May I ask what made you think the first will run out of cache but the later ones won’t? And where can one learn more about this? I think this is truly at the boundary of efficient algorithm design and efficient implementations of algorithms so it is valuable insight to have for any computational scientist.

I am suspicious of @foobar_lv2’s discussion of cache. The operations in the inner loop are serialized integer ops, which don’t come close to saturating the DRAM bandwidth (at least on the desktops I use). This is quite different from, say, linear algebra with floats where SIMD rules.

Anyway, the compiler doesn’t seem to optimize his loop very well, so let’s do some of its job:

function count8x(bits)
hists = [zeros(UInt64, 1<<16) for i in 1:4]
hists_hot = [zeros(UInt8, 1<<16) for i in 1:4]
@threads for i in 0:3
hist = hists[i+1]
hist_hot = hists_hot[i+1]
i4 = UInt8(i<<4)
@inbounds for x1 in bits
idx = 1+ Int((x1 >> i4) & 0xffff)
hist_hot[idx] += UInt8(1)
if hist_hot[idx] == 0
hist[idx] += (1<<8)
end
end
@inbounds for idx in 1:(1<<16)
hist[idx] += hist_hot[idx]
end
end
hcat(hists...)
end

And you are right to be suspicious!
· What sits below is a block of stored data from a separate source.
compound; symmetry; case; method; result
BaPtGaSn2; I4mm; Y substituting for Ba, 1 in 5; LDA+U; electronic density of states near the Fermi level (within about 0.4 eV) 0.321 states/eV per atom
Sn3Ge13; Cm; neutral Ge vacancy (site 4 of 13), 48-atom cell; DFT (PBEsol); electronic density of states near the Fermi level (within about 0.4 eV) 0.164 states/eV per atom
Hf9In2Al; P4/mmm; neutral Al-on-In antisite, 24-atom cell; DFT (PBEsol); electronic density of states near the Fermi level (within about 0.4 eV) 0.808 states/eV per atom
tetragonal SrAuCuGe2; I-4m2, #119; tin incorporated on the germanium sublattice, 1 in 10; r2SCAN-L; electronic density of states near the Fermi level (within about 0.4 eV) 0.333 states/eV per atom
rhombohedral MoCu5; R32, #155; -; r2SCAN meta-GGA; "electronic density of states near the Fermi level (within about 0.4 eV) 0.566 states/eV per atom; spin polarization near EF 19.99 %; maximum spin magnetic moment on a single atom 1.130 μ_B"
monoclinic Ti5N; C2/c, #15; -; r2SCAN meta-GGA; electronic density of states near the Fermi level (within about 0.4 eV) 0.820 states/eV per atom
cubic IrCoGa2; Fm-3m, #225; neutral hydrogen interstitial, 32-atom cell; DFT (PBEsol); "electronic density of states near the Fermi level (within about 0.4 eV) 0.478 states/eV per atom; spin polarization near EF 13.93 %; maximum spin magnetic moment on a single atom 0.529 μ_B"
monoclinic TiVSn2S8; C2/m, #12; neutral tin interstitial, 24-atom cell; DFT-LDA; "electronic density of states near the Fermi level (within about 0.4 eV) 0.424 states/eV per atom; spin polarization near EF 35.05 %; total spin magnetic moment of the cell 3.336 μ_B; maximum spin magnetic moment on a single atom 1.280 μ_B"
Computed values

rhombohedral Ba2 O8 Sr1 Ta2 (R-3m)
functional: mBJ
remark: doubtful: the result may have an error that comes from the set-up or the analysis
electron effective mass m*: 0.88 m_e

cubic Bi1 O6 Sr2 Ta1 (Fm-3m)
functional: PBEsol
electron effective mass m*: 0.57 m_e

y-Y2Si2O7
functional: PBEsol
electron effective mass m*: 0.47 m_e

orthorhombic N1 O1 Sb1 (I212121)
functional: PBEsol
electron effective mass m*: 0.44 m_e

Simulation summary

HSE06@PBE predicts that AlB3N3P in #25 has a calculated energy band gap of 2.29 eV.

All these uarch questions tend to be really subtle, and I am not a real expert, just using some rule-of-thumb.

However, what makes you think that the integer-ops are serialized? Cf eg https://compas.cs.stonybrook.edu/course/cse502-s13/lectures/cse502-L11-commit.pdf; TLDR: A single core should be perfectly capable of incrementing several hist_hot entries in parallel (on different ports) and rolling back if two increments collide; likewise, it should not need to always stall when a hist_hot entry is out-of-cache.

The fact that LLVM and I can’t seem to get more than about 1 integer operation per thread per clock in loops like this, even when the hot stuff is all in L1.

I agree that your impression should be right based on the number of ports, ALUs, etc. I tried a version where I forced most of the integer ops into SIMD instructions and unrolled the histogram updates so the processor would have more opportunities to speculate on the cache accesses. All that yields … a 25% loss in performance compared to count8x above. I am foiled by CPU subtleties once again.

Still, count8x seems to overlap most loads and stores with the arithmetic. And performance is indeed about 20% worse for a 16-bit version where hot_hist doesn’t fit in L1. So I should amend my comment about caches to agree with you that having the hot histogram in cache helps to avoid extra latencies.